Time Over Threshold, (TOT), is configured on metric producing probes like vmware, snmpcollector, etc, but is implemented by the alarm_enrichment and nas probes. If a metric exceeds a threshold limit for longer than the specified Time Over Threshold <TOT>, within the specified sliding time window <TW>, an alarm is triggered.
How does time_over_threshold work in the UIM environment?
The alarm_enrichment (AE) probe is where the actual time-over-threshold logic resides. An alarm really isn’t an alarm until it arrives at the NAS probe. Using AE and TOT, we are holding alarms back until they meet a specific time over threshold.
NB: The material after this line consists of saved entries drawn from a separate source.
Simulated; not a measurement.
{"formula": "RhPtBi2", "space_group": "Pm", "property": "plasma frequency and Fermi velocity", "method": {"name": "r²SCAN", "program": "The DFT code and BoltzTraP2 26.3.1", "known_error": "In our tests on 28 metals, its plasma frequencies missed the measured ones by 13% in the median and were mostly too high, most of all in the magnets Fe and FeSn, at 1.7 and 2.6 times the measured."}, "notes": ["BoltzTraP2 interpolated the bands from 1746 irreducible k-points. The sums over the Fermi surface are at 300 K, without spin–orbit coupling. The plasma frequency is Drude's, unscreened. All electrons are taken to have one mean free path λ, which isn't calculated. Correlations that make electrons heavier are left out."], "caution": "The crystal's structure or ground state is in some doubt; see the notes after the results.", "structure": {"cell": {"a": 3.991, "b": 3.941, "c": 5.545, "beta": 104.32}, "sites": [["Rh", "1a", 0, 0, 0], ["Pt", "1b", 0.2957, 0.5, 0.3562], ["Bi", "1a", 0.8183, 0, 0.4727], ["Bi", "1b", 0.4909, 0.5, 0.8926]], "relaxed_in": "r²SCAN", "starting_structure": "a calculated one from the Alexandria database"}, "values": {"plasma_frequency_eV": 5.42, "rms_fermi_velocity_1e5_m_per_s": 7.25, "resistivity_times_mean_free_path_1e-16_ohm_m2": 12.6, "lowest_plasma_frequency_eV": 4.77, "highest_plasma_frequency_eV": 6.27, "resistivity_times_mean_free_path_along_best_axis_1e-16_ohm_m2": 9.71, "resistivity_times_mean_free_path_along_worst_axis_1e-16_ohm_m2": 15.6}, "ground_state": {"method": "r²SCAN", "program": "dft", "energy_above_hull_meV_per_atom": 97, "magnetic_order": "none"}, "notes_on_the_results": {"notes": ["The plasma frequency is 6.27 eV at 20° from [10−1], 5.09 along b and 4.77 along [101], with a root mean square of 5.42. On their own k-mesh, these sums have 0.45 states per eV and atom at the Fermi level.", "The resistivity times λ is 9.71 × 10⁻¹⁶ Ω m² at 17° from [10−1], 14.2 along b and 15.6 at 2° from [101], with a harmonic mean of 12.6.", "The remaining notes are on the crystal's structure and ground state.", "The crystal's relaxation moved far from the starting structure.", "Another structure of this formula, one from OQMD in space group P-3m1, lies 91 meV per atom below the crystal."]}, "run_times": {"this_property": ["r²SCAN single point with band energies, 3 runs (4 atoms, 528 k-points): from 46 s to 63 s (both of those: bands at 320 k-points) on 4 vCPUs (Intel Xeon), summing to 2.7 min.", "r²SCAN single point with band energies, 2 runs (4 atoms, 528 k-points): 15 s (bands at 654 k-points) and 24 s (bands at 1,746 k-points) on 16 vCPUs (Intel Xeon).", "BoltzTraP2, band interpolation and Boltzmann transport, 3 runs (4 atoms, 4 bands): from 11 s (654 irreducible k-points) to 26 s (1,746 irreducible k-points) on 4 vCPUs (AMD EPYC), summing to 49 s.", "Together these used 25 vCPU-minutes."]}}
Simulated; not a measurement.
{"formula": "FrRbS2", "space_group": "Imm2", "property": "orbital make-up of the electronic states", "method": {"name": "r²SCAN+rVV10, with Löwdin's projections of the states", "program": "our DFT code", "known_error": "In our tests on 61 crystals, our DFT code and VASP agreed within 0.05 eV on a centre and 1 point on a share nine times in ten, but another choice of orbitals often changes a share by 10 to 60% of itself, and typically moves a centre by 0.1 eV, or by 0.3 for an early metal's d and 0.7 for a metal's p."}, "notes": ["Our DFT code projects the states on free atoms' orbitals, made orthogonal by Löwdin's method, and our own script averages over energy, so counts and shares are approximate.", "A shell's centre is the mean energy of the middle 80% of its filled states, over all its element's atoms, and its marks are the means around their 10% and 90% points. Its count includes its share of the bonds, so a formally empty shell has one too.", "Energies are from the valence-band top, and states are counted down to −17 eV. A shell may have gaps between its marks, so its centre is a mean and needn't be a level. Weight in a distant band can pull a mark far out, and the centre too.", "The shares of the highest filled and the lowest empty state are means over any states that are degenerate with them. Those within 0.3 eV can differ, since a flatter band nearby can outweigh that state.", "These states are calculated without spin–orbit coupling, which would split Rb 4p.", "The remaining notes are on the crystal's structure and ground state.", "Nearly all the compounds of Fr from which the hull is built are copies of like elements' compounds, so a missing competing phase is likelier than usual.", "The gap in r²SCAN+rVV10 is typically 20 to 30% too narrow, by our tests."], "caution": "Some of these results are doubtful; see the notes after them.", "structure": {"cell": {"a": 5.001, "b": 7.412, "c": 8.737}, "sites": [["Fr", "2a", 0, 0, 0], ["Rb", "2a", 0, 0, 0.4766], ["S", "4d", 0, 0.3571, 0.7515]], "relaxed_in": "r²SCAN+rVV10", "starting_structure": "a guess, made by putting other elements into another crystal's structure, with its cell estimated from like compounds, by learned potentials and a fit to DFT's volumes"}, "values": {"filled_shells": {"Rb 4p": {"electrons_per_atom": 6.0, "centre_eV": -11.34, "lower_mark_eV": -11.4, "upper_mark_eV": -11.2}, "S 3p": {"electrons_per_atom": 4.9, "centre_eV": -2.16, "lower_mark_eV": -5.5, "upper_mark_eV": -0.3}}, "shares_within_0.3_eV_of_the_valence_band_top_percent": {"S 3p": 94, "the rest": 6}, "shares_within_0.3_eV_of_the_conduction_band_bottom_percent": {"S 3p": 31, "the rest": 69}, "shares_of_the_highest_filled_state_percent": {"S 3p": 94, "the rest": 6}, "shares_of_the_lowest_empty_state_percent": {"S 3p": 26, "the rest": 74}}, "ground_state": {"method": "r²SCAN+rVV10", "program": "our DFT code", "energy_above_hull_meV_per_atom": 30, "magnetic_order": "none"}, "notes_on_the_results": {"notes": ["The highest energy at which Rb 4p holds most of the states is −11.23 eV, and the next band begins 0.85 eV above that.", "The rest of the states lies in shells that aren't named, such as most elements' outer s, or in no orbital, as between the atoms. At the conduction-band bottom it is so large that the named shells are a poor description. Most metals' empty p shells aren't projected on, so their neighbours' counts and shares take in part of that weight."]}, "run_times": {"this_property": ["Our DFT code, r²SCAN+rVV10 single point with density of states (4 atoms, 6×6×6 k-mesh, 14×14×14 k-mesh for the density of states): 31 s on 16 vCPUs (Intel Xeon)."]}}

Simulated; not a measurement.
{"formula": "K2HgF6", "space_group": "P-3m1", "property": "magnetic ground state among collinear orders", "method": {"name": "r²SCAN", "program": "dft", "known_error": "On insulators without a U in our tests, it told rightly whether a magnet has a net moment or is an antiferromagnet in 124 of 135, missed measured ordered moments by 0.4 μB on average, and gave an order to 9 of 22 that really have none. Its competing phases and elements may have used any of our builds. Put on one zero, their energies agreed within 0.13 meV per atom in nine of ten, but about one magnetic run in fifty ended in another state."}, "notes": ["The moments are spins alone, and a site's is that within a sphere whose radius is about 0.4 of its atom's shortest bond.", "The values with spin–orbit coupling rest on a further run, with no atom moved and the spins started along c. All the others leave it out."], "caution": "Some of these results are doubtful; see the notes after them.", "structure": {"cell": {"a": 5.957, "c": 4.547}, "sites": [["K", "2d", "1/3", "2/3", 0.2759], ["Hg", "1a", 0, 0, 0], ["F", "6i", 0.1725, 0.8275, 0.7649]], "relaxed_in": "r²SCAN", "starting_structure": "a guess, made by putting other elements into another crystal's structure, and relaxing or resizing it with learned potentials"}, "values": {"magnetic_order": "antiferromagnetic", "kind_of_order_is_decided_in_this_method": true, "net_moment_μB_per_formula_unit": 0.0, "site_moments_μB": {"Hg": [0.57, -0.57], "F": [0.23, -0.23]}, "with_spin_orbit": {"sizes_of_spin_moments_μB": {"Hg": 0.57, "F": 0.23}}, "without_it_on_the_same_k_points": {"sizes_of_spin_moments_μB": {"Hg": 0.57, "F": 0.23}}, "list_of_orders": [{"order": "the ground state's order (spins opposed in none of the Hg–Hg pairs at 4.55 Å and 2/3 at 5.96 Å)", "energy_meV_per_magnetic_atom": -13.5}, {"order": "spins opposed in all of the Hg–Hg pairs at 4.55 Å and 2/3 at 5.96 Å", "energy_meV_per_magnetic_atom": -13.3}, {"order": "parallel spins", "energy_meV_per_magnetic_atom": 0}, {"order": "spins opposed in all of the Hg–Hg pairs at 4.55 Å and none at 5.96 Å", "energy_meV_per_magnetic_atom": 0.5}]}, "ground_state": {"method": "r²SCAN", "program": "dft", "energy_above_hull_meV_per_atom": 0}, "notes_on_the_results": {"notes": ["By their coarse meshes of k-points, the list's energies can be several meV off.", "Learned potentials relaxed some other structures of this formula and put them higher, and DFT didn't calculate them, so one may still be lower.", "Spins are parallel out to 4.55 Å, and opposed in 2/3 of the Hg–Hg pairs at 5.96 Å and in 2/3 at 7.49 Å. The spins form alternating (100) layers, 5.2 Å apart.", "This is the lowest state found from five collinear starts. The list's distances and energies, per Hg, are from rougher runs with fewer k-points, on the structure relaxed from parallel spins. With the full k-points, and relaxed only where that promised a gain, this state lies 13.5 meV per Hg below parallel spins. Relaxing this order promised next to no gain, so its structure is the one to which the parallel start relaxed. The list leaves out the state without moments, which lies at +450.", "At its size, the gap in r²SCAN is typically 20 to 40% too narrow, by our tests, and can be under half the real one."]}}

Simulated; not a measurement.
{"formula": "Ca2ZnAs2", "space_group": "Cmc2_1", "property": "electric field gradients and quadrupole couplings", "method": {"name": "r²SCAN", "program": "our DFT code", "known_error": "In our tests on 74 crystals, 83 quadrupole couplings of various elements lay typically 10% from the measured ones, and within 25% four times in five, though small ones can be far off."}, "notes": ["The gradients are for atoms at rest. Vzz is the tensor's principal value of largest size. A coupling is the size of eQVzz/h, for the isotope's tabulated quadrupole moment Q (Stone, IAEA, INDC(NDS)-0833, 2021). A site's number counts its element's sites in the structure's order.", "The remaining notes are on the crystal's structure and ground state.", "The gap in r²SCAN is typically 20 to 30% too narrow, by our tests."], "caution": "Some of these results are doubtful; see the notes after them.", "values": {"sites": {"Ca1": {"Vzz_1e21_V_per_m2": 1.24, "asymmetry": 0.3, "isotope": "43Ca", "quadrupole_coupling_size_MHz": 1.22, "highest_NQR_line_MHz": 0.259}, "Ca2": {"Vzz_1e21_V_per_m2": 1.78, "asymmetry": 0.21, "isotope": "43Ca", "quadrupole_coupling_size_MHz": 1.76, "highest_NQR_line_MHz": 0.375}, "Zn": {"Vzz_1e21_V_per_m2": -2.65, "asymmetry": 0.95, "isotope": "67Zn", "quadrupole_coupling_size_MHz": 7.82, "highest_NQR_line_MHz": 2.08}, "As1": {"Vzz_1e21_V_per_m2": -10.7, "asymmetry": 0.48, "Vzz_axis": "at 85° to its shortest bond (to Zn)", "isotope": "75As", "quadrupole_coupling_size_MHz": 80.4, "highest_NQR_line_MHz": 41.7}, "As2": {"Vzz_1e21_V_per_m2": 11.6, "asymmetry": 0.87, "Vzz_axis": "at 34° to its shortest bond (to Zn)", "isotope": "75As", "quadrupole_coupling_size_MHz": 87.4, "highest_NQR_line_MHz": 48.9}}}, "structure": {"cell": {"a": 4.188, "b": 15.888, "c": 7.13}, "sites": [["Ca", "4a", 0, 0.0303, 0], ["Ca", "4a", 0, 0.2037, 0.3334], ["Zn", "4a", 0, 0.4063, 0.1542], ["As", "4a", 0, 0.1706, 0.7426], ["As", "4a", 0, 0.4361, 0.7914]], "relaxed_in": "r²SCAN", "starting_structure": "a calculated one, made by putting other elements into a structure from the Materials Project or the Crystallography Open Database and relaxing it with the learned potential PET-OMat"}, "ground_state": {"method": "r²SCAN", "program": "our DFT code", "energy_above_hull_meV_per_atom": 0, "magnetic_order": "none"}, "notes_on_the_results": {"notes": ["By Löwdin's projections, As1's p orbital along the axis of Vzz holds 1.55 electrons, and the two across it 1.45 each on average; As2's p orbital along the axis of Vzz holds 1.40 electrons, and the two across it 1.48 each on average. These counts move charge from anions to cations, so they compare only between sites with like neighbours, and to about 0.03 electron. In our tests an imbalance of under 0.2 electron followed the gradient poorly.", "Where the asymmetry is near 1, Vzz's sign and axis say little.", "The remaining notes are on the crystal's structure and ground state.", "Only estimates put some other structures of this formula higher, so one may still be lower. They rest partly on a stored DFT result in ABINIT's r²SCAN, shifted by a fit to the scale of our DFT code's r²SCAN, and partly on a structure that a learned potential relaxed, and DFT didn't."]}, "run_times": {"this_property": ["Our DFT code, r²SCAN single point with electric field gradients (10 atoms, 162 k-points): 24 s on 4 vCPUs (AMD EPYC).", "Our DFT code, r²SCAN single point (10 atoms, 162 k-points): 30 s on 4 vCPUs (AMD EPYC).", "Together these used 3.6 vCPU-minutes."]}}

When a user sets the TOT parameters, the monitoring probe puts TOT rule data messages into the tot_rule_config queue and alarm_enrichment uses these messages to set up its TOT config.
A TOT rule consists of the following items:
1. Key: The key of the rule, typically follows the “met_id:et_id” format.
2. Active: a boolean value that dictates whether the rule is active or not.
3. Time: The amount of time (in seconds) that the metric must be over threshold before an alarm is fired
4. Window: The window during which the time condition must be met to fire an alarm
5. AutoClear: 0 or 1 to indicate whether there is an auto-clear timer
6. ClearTime: The time for the auto-clear timer that will close the alarm if the conditions are no longer met.
These rules are stored in the file: Nimsoft/probes/service/nas/alarm_enrichment/rule_config.xml and can be seen there in the XML format or queried via the list_tot_rules callback. Single rules can also be queried using the get_tot_rule callback. Note that in later versions of the nas, e.g., v8.56, the rules are stored in the file Nimsoft/probes/service/nas/alarm_enrichment/rule_config.json.
When there is a TOT configuration, Alarm_enrichment watches alarms arriving from the originating monitoring probe. Each alarm represents a certain amount of time over threshold based on the polling frequency. If a particular metric has a polling frequency of 1 minute and a rule of 5 minutes over threshold in a 10 minute window, AE will keep track of alarms by looking back 10 minutes in its history to see how many alarms it received. If it received >= 5 alarms (e.g. 1 x 5), then it would forward the alarm to the NAS.
If autoClear is enabled, a timer is set that expires after the clearTime and sends a close alarm to NAS. This timer is reset if the condition continues to be met with subsequent alarms.
When the monitoring probe UI is opened, the ppm probe pulls the TOT information from alarm_enrichment to populate the appropriate portions of the UI. If alarm_enrichment is disabled, the TOT configuration in the monitoring probe UI may be missing or greyed out.